Subject: Re: Your favorite Lisp on Debian?
From: rpw3@rpw3.org (Rob Warnock)
Date: Sat, 20 Mar 2004 15:07:09 -0600
Newsgroups: comp.lang.lisp
Message-ID: <I_qdndkr04PgL8Hd3czS-g@speakeasy.net>
Edi Weitz  <edi@agharta.de> wrote:
+---------------
| Chris Hall <hall.cj@verizon.net> wrote:
| > mod_lisp on Apache?  Wouldn't that start a new Lisp for each request?
| 
| No. You start CMUCL once and on each request Apache spawns a tiny C
| process which talks to your single CMUCL image.
+---------------

Actually, it doesn't even "spawn a tiny C process"!! All it does is that
one of the already pre-spwaned Apache processes opens a socket connection[1]
to the already-running Lisp process and pushes a request down the socket,
and then the Lisp process pushes a response back down the socket which
the Apache process throws back over its shoulder to the user's browser.

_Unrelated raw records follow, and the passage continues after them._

Relaxed structures: Pbca HfO2(011) on P63mc GaN(11-20)

1 cell of HfO2(011) on 2 of GaN(11-20), with [100] along [0001]; the film is strained by +2.9% and −2.0% in the plane and +0.0% along its normal. The learned potential PET-MAD placed the film on the substrate, for up to three pairs of terminations. DFT then relaxed up to 6 Å on each side of the interface, with the rest of the substrate held and the rest of the film rigid, and the same atoms of each slab alone.

The interface (48 Ga, 32 Hf, 48 N and 64 O atoms), relaxed in r2SCAN+rVV10:
192
Lattice="5.1828 0 0 0 11.0241 0 0 0 50.4" pbc="T T F"
N 3.25 0.934 6.81
N 0.658 4.575 6.81
N 3.25 6.446 6.81
N 0.658 10.087 6.81
Ga 5.057 0.725 7.038
Ga 2.465 4.783 7.036
Ga 5.057 6.237 7.038
Ga 2.465 10.295 7.036
N 0.642 1.835 8.397
Ga 2.592 1.857 8.358
N 3.233 3.675 8.397
Ga 5.181 3.653 8.358
N 0.642 7.347 8.397
Ga 2.592 7.369 8.358
N 3.233 9.187 8.397
Ga 5.181 9.165 8.358
N 3.223 0.927 9.986
Ga 5.177 0.911 10.014
N 0.632 4.583 9.986
Ga 2.586 4.6 10.014
N 3.223 6.439 9.986
Ga 5.177 6.424 10.014
N 0.632 10.095 9.986
Ga 2.586 10.112 10.014
N 0.639 1.837 11.581
Ga 2.591 1.837 11.581
Ga 0 3.675 11.581
N 3.23 3.675 11.581
N 0.639 7.349 11.581
Ga 2.591 7.349 11.581
Ga 0 9.187 11.581
N 3.23 9.187 11.581
Ga 0 0.919 13.172
N 3.23 0.919 13.172
N 0.639 4.593 13.172
Ga 2.591 4.593 13.172
Ga 0 6.431 13.172
N 3.23 6.431 13.172
N 0.639 10.105 13.172
Ga 2.591 10.105 13.172
N 0.639 1.837 14.763
Ga 2.591 1.837 14.763
Ga 0 3.675 14.763
N 3.23 3.675 14.763
N 0.639 7.349 14.763
Ga 2.591 7.349 14.763
Ga 0 9.187 14.763
N 3.23 9.187 14.763
Ga 0 0.919 16.354
N 3.23 0.919 16.354
N 0.639 4.593 16.354
Ga 2.591 4.593 16.354
Ga 0 6.431 16.354
N 3.23 6.431 16.354
N 0.639 10.105 16.354
Ga 2.591 10.105 16.354
N 0.639 1.837 17.945
Ga 2.591 1.837 17.945
Ga 0 3.675 17.945
N 3.23 3.675 17.945
N 0.639 7.349 17.945
Ga 2.591 7.349 17.945
Ga 0 9.187 17.945
N 3.23 9.187 17.945
N 3.234 0.924 19.541
N 0.645 4.598 19.518
Ga 2.591 4.6 19.5
N 3.229 6.435 19.518
Ga 5.177 6.438 19.534
Ga 2.592 10.119 19.529
Ga 0.006 0.91 19.566
N 0.636 10.097 19.568
N 3.248 3.658 21.03
Ga 0.004 3.618 21.055
N 0.63 7.365 21.12
Ga 2.579 7.387 21.076
N 3.219 9.218 21.116
N 0.649 1.774 21.212
Ga 2.615 1.825 21.158
Ga 5.169 9.197 21.183
N 0.684 4.596 22.609
Ga 2.619 4.636 22.593
N 3.226 6.469 22.631
Ga 5.158 6.389 22.68
Ga 2.578 10.121 22.718
N 3.258 0.913 22.767
Ga 0.033 0.847 22.897
N 0.62 10.006 22.907
Ga 5.088 3.513 23.951
N 3.305 3.739 24.048
Ga 2.499 7.39 24.163
Ga 2.69 2.022 24.306
N 3.188 9.207 24.253
N 0.614 7.045 24.364
Ga 5.066 8.812 24.4
N 0.775 1.91 24.456
O 2.857 6.394 25.714
O 3.67 1.268 25.797
Hf 3.046 10.415 26.141
Hf 1.079 5.396 26.188
O 4.557 8.931 26.371
O 1.953 3.564 26.526
O 4.69 3.922 26.594
Hf 0.503 2.077 26.725
O 1.919 8.777 26.673
O 1.182 0.128 26.777
O 5.16 6.472 27.372
Hf 3.289 7.467 27.386
Hf 0.588 9.543 28.037
O 2.311 5.661 28.066
O 3.806 10.569 28.059
Hf 3.255 3.765 28.165
O 4.508 2.094 28.632
O 1.893 2.169 28.586
O 1.942 8.05 28.978
O 4.523 8.09 29.052
O 5.072 4.509 29.225
Hf 0.629 6.388 29.364
Hf 3.158 0.728 29.588
O 1.252 10.697 29.569
Hf 0.647 2.889 30.261
O 2.551 3.945 30.267
Hf 3.165 8.242 30.693
O 3.839 10.128 30.741
O 4.471 6.533 30.977
O 1.892 6.461 31.063
O 4.487 1.434 31.17
O 1.903 1.366 31.284
O 1.245 8.816 31.502
Hf 0.583 10.726 31.579
O 5.179 4.005 31.881
Hf 3.237 5.029 31.903
Hf 0.578 7.198 32.637
O 3.822 8.219 32.659
Hf 3.24 1.499 32.963
O 2.574 3.409 33.038
O 1.92 10.856 33.26
O 4.519 10.787 33.373
O 1.923 5.764 33.48
O 4.508 5.694 33.593
O 5.165 2.12 33.813
Hf 0.646 4.031 33.889
O 1.232 8.333 34.192
Hf 3.174 9.355 34.215
Hf 0.648 0.5 34.947
O 2.588 1.523 34.969
Hf 3.17 5.827 35.271
O 3.84 7.734 35.346
O 4.491 4.161 35.569
O 1.892 4.092 35.683
O 4.487 10.09 35.79
O 1.903 10.022 35.904
O 1.245 6.448 36.122
Hf 0.583 8.358 36.2
O 5.179 1.636 36.501
Hf 3.237 2.661 36.524
Hf 0.578 4.83 37.258
O 3.822 5.851 37.279
Hf 3.24 10.155 37.583
O 2.574 1.04 37.658
O 1.92 8.488 37.88
O 4.519 8.419 37.993
O 1.923 3.396 38.1
O 4.508 3.325 38.213
O 5.146 10.775 38.407
Hf 0.646 1.644 38.526
Hf 3.144 6.945 38.845
O 1.24 5.905 38.855
Hf 0.667 9.159 39.515
O 2.487 10.27 39.599
Hf 3.227 3.424 39.858
O 3.913 5.343 39.931
O 4.464 1.757 40.178
O 1.841 1.874 40.348
O 4.457 7.754 40.43
O 1.883 7.67 40.459
Hf 0.515 6.113 40.931
O 1.544 4.306 41.118
O 4.969 10.199 41.058
Hf 3.126 0.38 41.251
O 3.912 3.456 41.886
Hf 0.558 2.427 42.094
Hf 3.317 7.855 42.198
O 2.307 9.631 42.268
O 4.327 6.054 42.52
O 1.79 0.944 42.692
O 1.796 6.517 42.664
O 4.465 0.922 42.824
Hf 2.678 4.714 42.809
Hf 0.493 10.305 42.881
O 4.611 8.752 43.45
O 1.335 3.517 43.589

The strained slab of Pbca HfO2(011) alone (32 Hf and 64 O atoms), relaxed in r2SCAN+rVV10:
96
Lattice="5.1828 0 0 0 11.0241 0 0 0 32" pbc="T T F"
O 2.492 6.344 7.005
O 4.42 1.104 7.132
Hf 3.338 10.584 7.686
Hf 1.15 5.149 7.776
O 4.544 8.944 7.761
O 2.035 3.348 7.917
O 2.035 8.918 7.887
O 4.686 3.804 8.085
O 1.538 0.236 8.331
Hf 0.515 2.006 8.396
Hf 3.264 7.441 8.495
O 5.094 6.411 8.701
Hf 0.701 9.486 9.326
O 2.274 5.557 9.475
O 4.043 10.692 9.517
Hf 3.309 3.75 9.651
O 1.938 2.194 10.122
O 4.549 2.107 10.159
O 1.982 7.992 10.235
O 4.542 8.112 10.405
O 5.105 4.522 10.653
Hf 0.593 6.442 10.728
O 1.338 10.616 10.984
Hf 3.162 0.698 11.06
Hf 0.681 2.912 11.737
O 2.594 3.949 11.729
Hf 3.175 8.225 12.053
O 3.861 10.111 12.174
O 4.476 6.544 12.372
O 1.899 6.462 12.48
O 4.495 1.436 12.587
O 1.91 1.368 12.701
O 1.253 8.818 12.919
Hf 0.59 10.728 12.997
O 0.004 4.006 13.298
Hf 3.245 5.031 13.321
Hf 0.586 7.2 14.055
O 3.83 8.221 14.076
Hf 3.248 1.501 14.38
O 2.582 3.41 14.455
O 1.928 10.858 14.677
O 4.527 10.789 14.79
O 1.931 5.766 14.897
O 4.516 5.695 15.01
O 5.173 2.122 15.23
Hf 0.654 4.033 15.306
O 1.24 8.335 15.609
Hf 3.182 9.356 15.632
Hf 0.656 0.501 16.365
O 2.596 1.525 16.387
Hf 3.178 5.829 16.688
O 3.847 7.736 16.764
O 4.499 4.162 16.986
O 1.899 4.094 17.1
O 4.495 10.092 17.207
O 1.91 10.023 17.321
O 1.253 6.449 17.54
Hf 0.59 8.36 17.617
O 0.004 1.638 17.918
Hf 3.245 2.662 17.941
Hf 0.586 4.831 18.675
O 3.83 5.853 18.696
Hf 3.248 10.157 19
O 2.582 1.042 19.075
O 1.928 8.49 19.297
O 4.527 8.421 19.41
O 1.931 3.398 19.518
O 4.516 3.327 19.63
O 5.154 10.777 19.825
Hf 0.654 1.646 19.943
O 1.248 5.906 20.272
Hf 3.152 6.946 20.262
Hf 0.675 9.161 20.932
O 2.494 10.272 21.017
Hf 3.235 3.425 21.275
O 3.921 5.344 21.349
O 4.472 1.758 21.595
O 1.848 1.875 21.765
O 4.464 7.756 21.848
O 1.891 7.671 21.877
Hf 0.523 6.114 22.349
O 1.552 4.307 22.535
O 4.977 10.201 22.475
Hf 3.133 0.381 22.668
O 3.92 3.457 23.303
Hf 0.566 2.429 23.511
Hf 3.324 7.857 23.615
O 2.314 9.632 23.685
O 4.335 6.055 23.937
O 1.798 0.946 24.109
O 1.804 6.518 24.082
O 4.473 0.924 24.242
Hf 2.686 4.715 24.226
Hf 0.501 10.307 24.298
O 4.619 8.754 24.867
O 1.343 3.519 25.006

Normally the Apache "MaxRequestsPerChild" setting is set to some fairly
high number (possibly "infinity"), so that the when the Apache process
is done with that "mod_lisp" request it *doesn't* die, but gets re-used
for later requests.  So all a "mod_lisp" request really costs is a single
socket open/close.[2]


-Rob

[1] Unless one is already open, see [2].

[2] And maybe not even thats! The socket might even stay open and be used
    for several more requests, depending on the way you've configured
    "mod_lisp" and your Lisp server, and the specific type of request
    it was (that is, whether the response included the HTTP/1.1 response
    header "Connection: Open"). See the "mod_lisp" distribution for details,
    and RFC 2616 "HTTP/1.1", section "8.1 Persistent Connections".